THURSDAY, MARCH 3 – 7:30 PM
SUNDAY, MARCH 13 – 5:00 PM
FRIDAY, MARCH 18 – 7:30 PM
WEDNESDAY, MARCH 23 – 10:00 PM
WEDNESDAY, MARCH 30 – 7:30 PM
Remember that t-shirt that said “COUPLES ARE BORING AND EVERYBODY KNOWS IT”? Now that Anti-Valentine’s is over, Spectacle is pleased to present a swirling and intimate vision of modern dating from South Africa: Jenna Bass’ feature debut LOVE THE ONE YOU LOVE.

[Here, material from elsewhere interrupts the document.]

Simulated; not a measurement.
{"formula": "Y2MoO6", "space_group": "P4_2/mnm", "property": "relaxed structure and formation energy", "method": {"name": "r²SCAN", "program": "dft", "known_error": "On oxides and halides in our tests, it missed measured formation enthalpies by 0.07 eV per atom and volumes by 1% on average. Its competing phases and elements may have used any of our builds. Put on one zero, their energies agreed within 0.13 meV per atom in nine of ten, but about one magnetic run in fifty ended in another state."}, "notes": ["A learned potential took the relaxation's first steps, and DFT finished it. No distortion of lower symmetry was looked for, except any that an order of spins or orbitals brings, so the crystal may be unstable against one.", "The hull is built from a list of measured and predicted phases of these elements, in the same method. Most of those were relaxed by a learned potential and then loosely by DFT, which in a few left the potential's cell as it was.", "In our tests the cohesive energies of 22 transition metals missed by 0.4 eV per atom on average, and a compound carries its elements' errors in proportion.", "A label such as O1 counts that element's sites, in the structure's order.", "The formation energy is relative to hcp Y (ferromagnetic in r²SCAN, unlike the real metal; the moments lower that metal by about 40 meV per Y atom), bcc Mo and O₂ molecules.", "The gap in r²SCAN is typically 20 to 30% too narrow, by our tests."], "structure": {"cell": {"a": 4.953, "c": 9.892}, "sites": [["Y", "4e", 0, 0, 0.3319], ["Mo", "2a", 0, 0, 0], ["O", "4f", 0.2741, 0.2741, 0], ["O", "8j", 0.3159, 0.3159, 0.3553]], "relaxed_in": "r²SCAN", "before_relaxation": {"source": "a calculated one from the Alexandria database", "space_group": "P4_2/mnm", "cell": {"a": 5.016, "c": 9.999}, "sites": [["Y", "4e", 0, 0, 0.3322], ["Mo", "2a", 0, 0, 0], ["O", "4f", 0.2758, 0.2758, 0], ["O", "8j", 0.3155, 0.3155, 0.3545]]}}, "values": {"formation_energy_eV_per_atom": -3.083, "energy_above_hull_meV_per_atom": 127, "cohesive_energy_eV_per_atom": 6.52, "band_gap_eV": 2.31, "gap_is_direct": true, "least_direct_gap_eV": 2.31, "density_g_per_cm3": 5.06, "volume_Å3_per_atom": 13.48, "magnetic_order": "none", "dimensions_of_bonding": 3, "is_polar": false, "nearest_neighbours_Å": {"Mo–O": 1.92, "Y–O": 2.23}, "neighbours": {"Y": "6 O (2 at 2.23, 2 at 2.26 and 2 at 2.30 Å) [YO₆ octahedron, angles 70 to 102°]", "Mo": "6 O (2 at 1.92 and 4 at 1.93 Å) [MoO₆ octahedron, angles 84 to 96°]", "O1": "1 Mo at 1.92 Å and 2 Y at 2.30 Å", "O2": "1 Mo at 1.93 Å and 2 Y at 2.23 and 2.26 Å"}, "shortest_distances_of_other_pairs_Å": {"Y–Mo": 3.28, "Y–Y": 3.33}, "lowest_mixture_of_other_formulas": [{"formula": "Y6MoO12", "space_group": "R-3", "share_of_atoms": 0.528, "formation_energy_eV_per_atom": -3.559, "structure_is_by_analogy": true}, {"formula": "Y2Mo3O12", "space_group": "C2/c", "share_of_atoms": 0.472, "formation_energy_eV_per_atom": -2.729, "structure_is_by_analogy": true}], "energy_above_that_mixture_meV_per_atom": 85}, "measured": ["Measured on Y2MoO6 (C2/c): volume 12.70 Å³/atom (diffraction)."], "notes_on_the_results": {"notes": ["Through its 6 O, Y shares edges with 1 Y and 1 Mo, and corners with 4 Y (Y–O–Y 119°) and 4 Mo. Through its 6 O, Mo shares edges with 2 Y, and corners with 8 Y.", "The crystal lies 127 meV per atom above another structure of this formula, a measured one (COD 1533443) in space group C2/c. That structure has a formation energy of −3.210 eV per atom and 12.7 Å³ per atom, and is listed with 36 atoms in its primitive cell. On its own mesh of k-points, that structure's gap is 2.4 eV in r²SCAN.", "No moments survive from a start with parallel spins.", "The band gap is direct, at Γ."]}, "run_times": {"relaxation_and_ground_state": ["The learned potential PET-MAD, first guess at the structure, which DFT may not use (18 atoms): 13 s on 4 vCPUs (AMD EPYC).", "r²SCAN single point, 2 runs (18 atoms): 12 s (75 k-points, spin-polarised) and 15 s (192 k-points) on 4 vCPUs (AMD EPYC).", "r²SCAN relaxation (18 atoms, 75 k-points, 6 steps): 14 s on 4 vCPUs (AMD EPYC).", "r²SCAN single point with band energies (18 atoms, 75 k-points, bands at 45 k-points): 7 s on 16 vCPUs (AMD EPYC).", "r²SCAN single point with band energies (18 atoms, 75 k-points, bands at 3 k-points): 8 s on 4 vCPUs (AMD EPYC).", "Together these used 6.0 vCPU-minutes."]}}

Anchored by the thousand-gigawatt chemistry of stars Chi Mhende and Andile Nebulane, the film posits love and autonomy at seductive odds, piercing out angles on the most telling minutiae of a relationship’s long and winding forge. Mhende stars as Terri, a phone sex worker who, while deeply in love with her boyfriend Sandile (Nebulane), can’t help but wonder if things are too perfect. Along the way, a despondent IT worker named Eugene (Loew Venter) uncovers a master-list of couples on the Dark Web that serves as justification to try winning back his ex, with whose much younger brother he has kept a fraught friendship.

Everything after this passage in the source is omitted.